The central issue is the right of the Iraqi people to
independence, to choose their own government and social
system and control their own resources. They certainly will
not be able to do this under imperialist occupation. The
Iraqis could easily establish a new independent government
within weeks if freely allowed to do so. That, however, is
not on George W Bush's agenda.

Bush and the most aggressive circles within the American
ruling class want to carve-up the Middle East as part of
their plan to rule the world. Iraq is just the first step.
All its oil is going to be handed over to the big oil
corporations. All its territory will be used as a strategic
base to threaten the other countries in the region which
stand in imperialism's way.

They call it "globalization" or the "new world order". They
call their colonial wars "the fight against terrorism".
What it means is simply world domination. The next target
could be Syria, Iran or the Democratic People's Republic
of Korea. All, like Iraq, were branded by Bush as part of
the "axis of evil".

In the past the imperialists justified their colonial wars
by using the racist and imperialist theories of the "white
man's burden", "the master race" or "manifest destiny". The
horrors of the two world wars of the last century killed
most of that reactionary nonsense.

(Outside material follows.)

Calculated properties

Calculations on gaseous ZrCl4(NH3) (name: amminetetrachlorozirconium) with ωB97M-V//ωB97X-D3(BJ) yield a Cl 3p share of the orbital emptied by vertical ionization of 99 % and a root-mean-square radius of the orbital emptied by vertical ionization of 2.1 Å. Calculations on gaseous MgFCl (name: chlorofluoromagnesium) with ωB97M-V//ωB97X-D3(BJ) yield a Cl 3p share of the orbital emptied by vertical ionization of 98 % and a root-mean-square radius of the orbital emptied by vertical ionization of 1.2 Å. Calculations on gaseous ZnCl2(NCMe) (name: (acetonitrile)dichlorozinc) with ωB97M-V//ωB97X-D3(BJ) yield a Cl 3p share of the orbital emptied by vertical ionization of 97 % and a root-mean-square radius of the orbital emptied by vertical ionization of 2.3 Å. With ωB97M-V//ωB97X-D3(BJ), we obtain for gaseous AlCl3(NCMe) (name: (acetonitrile)trichloroaluminium) a Cl 3p share of the orbital emptied by vertical ionization of 100 % and a root-mean-square radius of the orbital emptied by vertical ionization of 2.3 Å. With ωB97M-V//ωB97X-D3(BJ), we obtain for gaseous RhOCl2 (name: dichlorooxorhodium) a Cl 3p share of the orbital emptied by vertical ionization of 57 %, a Rh 4d share of the orbital emptied by vertical ionization of 43 % and a root-mean-square radius of the orbital emptied by vertical ionization of 1.8 Å. With ωB97M-V//ωB97X-D3(BJ), we obtain for gaseous InHMeCl (name: chlorohydrido(methyl)indium) a Cl 3p share of the orbital emptied by vertical ionization of 42 %, a C 2p share of the orbital emptied by vertical ionization of 33 %, a H 1s share of the orbital emptied by vertical ionization of 16 %, a In 5p share of the orbital emptied by vertical ionization of 5 % and a root-mean-square radius of the orbital emptied by vertical ionization of 2.2 Å. With ωB97M-V//ωB97X-D3(BJ), we obtain for gaseous CuCl(C2H4) (name: chloro(ethylene)copper) a Cl 3p share of the orbital emptied by vertical ionization of 66 %, a Cu 3d share of the orbital emptied by vertical ionization of 33 % and a root-mean-square radius of the orbital emptied by vertical ionization of 1.5 Å. With ωB97M-V//ωB97X-D3(BJ), we obtain for gaseous TiCl4(PH3) (name: tetrachloro(phosphine)titanium) a Cl 3p share of the orbital emptied by vertical ionization of 55 %, a P 3p share of the orbital emptied by vertical ionization of 31 %, a P 3s share of the orbital emptied by vertical ionization of 8 %, a H 1s share of the orbital emptied by vertical ionization of 4 % and a root-mean-square radius of the orbital emptied by vertical ionization of 2.4 Å. Calculations on gaseous GeMe2Cl2 (name: dichlorodimethylgermane) with ωB97M-V//ωB97X-D3(BJ) yield a Cl 3p share of the orbital emptied by vertical ionization of 49 %, a C 2p share of the orbital emptied by vertical ionization of 40 % and a root-mean-square radius of the orbital emptied by vertical ionization of 2.2 Å. With ωB97M-V//ωB97X-D3(BJ), we obtain for gaseous SiMeCl3 (name: trichloro(methyl)silane) a Cl 3p share of the orbital emptied by vertical ionization of 85 %, a C 2p share of the orbital emptied by vertical ionization of 12 % and a root-mean-square radius of the orbital emptied by vertical ionization of 2.2 Å. With ωB97M-V//ωB97X-D3(BJ), we obtain for gaseous AlFCl2 (name: dichlorofluoroaluminium) a Cl 3p share of the orbital emptied by vertical ionization of 97 % and a root-mean-square radius of the orbital emptied by vertical ionization of 2.1 Å. Calculations on gaseous BCl3(SMe2) (name: trichloro(dimethyl sulfide)boron) with ωB97M-V//ωB97X-D3(BJ) yield a Cl 3p share of the orbital emptied by vertical ionization of 100 % and a root-mean-square radius of the orbital emptied by vertical ionization of 2.1 Å. With ωB97M-V//ωB97X-D3(BJ), we obtain for gaseous TaCl5(thf) (name: pentachloro(tetrahydrofuran)tantalum) a Cl 3p share of the orbital emptied by vertical ionization of 100 % and a root-mean-square radius of the orbital emptied by vertical ionization of 2.5 Å. With ωB97M-V//ωB97X-D3(BJ), we obtain for gaseous SiHFCl2 (name: dichlorofluorosilane) a Cl 3p share of the orbital emptied by vertical ionization of 98 % and a root-mean-square radius of the orbital emptied by vertical ionization of 2.0 Å. Calculations on gaseous TiCl4(AsH3) (name: (arsine)tetrachlorotitanium) with ωB97M-V//ωB97X-D3(BJ) yield a Cl 3p share of the orbital emptied by vertical ionization of 49 %, a As 4p share of the orbital emptied by vertical ionization of 33 %, a As 4s share of the orbital emptied by vertical ionization of 8 %, a H 1s share of the orbital emptied by vertical ionization of 7 % and a root-mean-square radius of the orbital emptied by vertical ionization of 2.4 Å. With ωB97M-V//ωB97X-D3(BJ), we obtain for gaseous GeHFCl2 (name: dichlorofluorogermane) a Cl 3p share of the orbital emptied by vertical ionization of 99 % and a root-mean-square radius of the orbital emptied by vertical ionization of 2.0 Å. Calculations on gaseous BCl3 (name: boron trichloride) with ωB97M-V//ωB97X-D3(BJ) yield a Cl 3p share of the orbital emptied by vertical ionization of 100 % and a root-mean-square radius of the orbital emptied by vertical ionization of 2.1 Å. Calculations on gaseous GaCl3(NCMe) (name: (acetonitrile)trichlorogallium) with ωB97M-V//ωB97X-D3(BJ) yield a Cl 3p share of the orbital emptied by vertical ionization of 100 % and a root-mean-square radius of the orbital emptied by vertical ionization of 2.4 Å. Calculations on gaseous GaMeCl2 (name: dichloro(methyl)gallium) with ωB97M-V//ωB97X-D3(BJ) yield a Cl 3p share of the orbital emptied by vertical ionization of 59 %, a C 2p share of the orbital emptied by vertical ionization of 33 % and a root-mean-square radius of the orbital emptied by vertical ionization of 2.2 Å. Calculations on gaseous AsHCl2 (name: dichloroarsine) with ωB97M-V//ωB97X-D3(BJ) yield a Cl 3p share of the orbital emptied by vertical ionization of 48 %, a As 4p share of the orbital emptied by vertical ionization of 29 %, a As 4s share of the orbital emptied by vertical ionization of 12 %, a H 1s share of the orbital emptied by vertical ionization of 10 % and a root-mean-square radius of the orbital emptied by vertical ionization of 1.9 Å. With ωB97M-V//ωB97X-D3(BJ), we obtain for gaseous BCl3(py) (name: trichloro(pyridine)boron) a Cl 3p share of the orbital emptied by vertical ionization of 100 % and a root-mean-square radius of the orbital emptied by vertical ionization of 2.1 Å. Calculations on gaseous TaCl4(O2CH) (name: tetrachloro(formato)tantalum) with ωB97M-V//ωB97X-D3(BJ) yield a Cl 3p share of the orbital emptied by vertical ionization of 92 %, a O 2p share of the orbital emptied by vertical ionization of 7 % and a root-mean-square radius of the orbital emptied by vertical ionization of 2.2 Å. Calculations on gaseous CuCl(C2Me2) (name: (2-butyne)chlorocopper) with ωB97M-V//ωB97X-D3(BJ) yield a Cl 3p share of the orbital emptied by vertical ionization of 46 %, a Cu 3d share of the orbital emptied by vertical ionization of 44 %, a C 2p share of the orbital emptied by vertical ionization of 8 % and a root-mean-square radius of the orbital emptied by vertical ionization of 1.7 Å.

So now they fly the
false flag of "democracy" and "liberation" to justify their
crimes.

We've seen their "liberation" in practice in Iraq;
worthless puppets and crooks imported into the country to
act as stooges; civilians bullied and gunned down by
trigger-happy US Marines while their cities burn. Basic
civil rights denied while the country is flooded with drugs
and criminal gangs roam under the eyes of the occupation
forces.

The European Union and the Crisis

Blair's appeal to the rest of the European Union to back
British imperialism's "UN road" received a lukewarm
response in France and Germany.

While the French and German imperialists want to preserve
and increase their own influence in the Middle East they
did not expect much from the Americans in the first place
let alone now after refusing to endorse the Anglo-American
aggression in the Security Council.

Nor are they simply going to accept an American carve-up of
Iraq and the Middle East and the global oil market lying
down. Their next move, following the Franco-German-Russian
summit, remains a secret though the continuing demand for
the return of the UN weapons inspectors to independently
see if Iraq was hiding any banned weapons shows that Berlin
and Paris are not going to let the matter drop.

Russia, France and Germany have held a summit in St
Petersburg to plan their next moves over the crisis.
Grandly dubbed the "anti-war alliance" by some Russian
commentators and referred to in France as a new "Triple
Entente", the three major powers of Europe re-affirmed
their original opposition to the Anglo-American invasion
and stressed the need for the United Nations to now oversee
the establishment of an elected government in Iraq.

Any move that blocks the establishment of an Anglo-American
puppet regime in Iraq is welcome. But not if it substitutes
one protectorate with another, albeit controlled by a
consortium of Great Powers under the flag of the United
Nations. even though the entire country is under the thumb
of the Anglo-American expeditionary force.

The Struggle For Peace In Britain

Over the past few months an anti-war movement of
unprecedented scale has swept the world, not least in the
United States and Britain. Mass demonstrations including
one two million strong in London reflected the mass
opposition to the imperialism war inside the labour
movement and amongst the people as a whole.

But those in favour of imperialist aggression are the real
rulers of our country. They are most aggressive and greedy
sections of the capitalist and land-owning class. The sort
of people who robbed and looted Africa and Asia in the
nineteenth century to build an Empire in which "the sun
never set", killing and enslaving millions on their way;
the kind who lived the life of Roman Emperors in their
grand houses while British workers slaved in their
factories for pennies and died broken and destitute in the
slums of our great cities; the people who sent millions to
their deaths in the First World War to preserve and
increase their fortunes.

They are the ruling class; the big capitalists, the
bankers, the industrialists and big landowners who really
run this country. They are still with us.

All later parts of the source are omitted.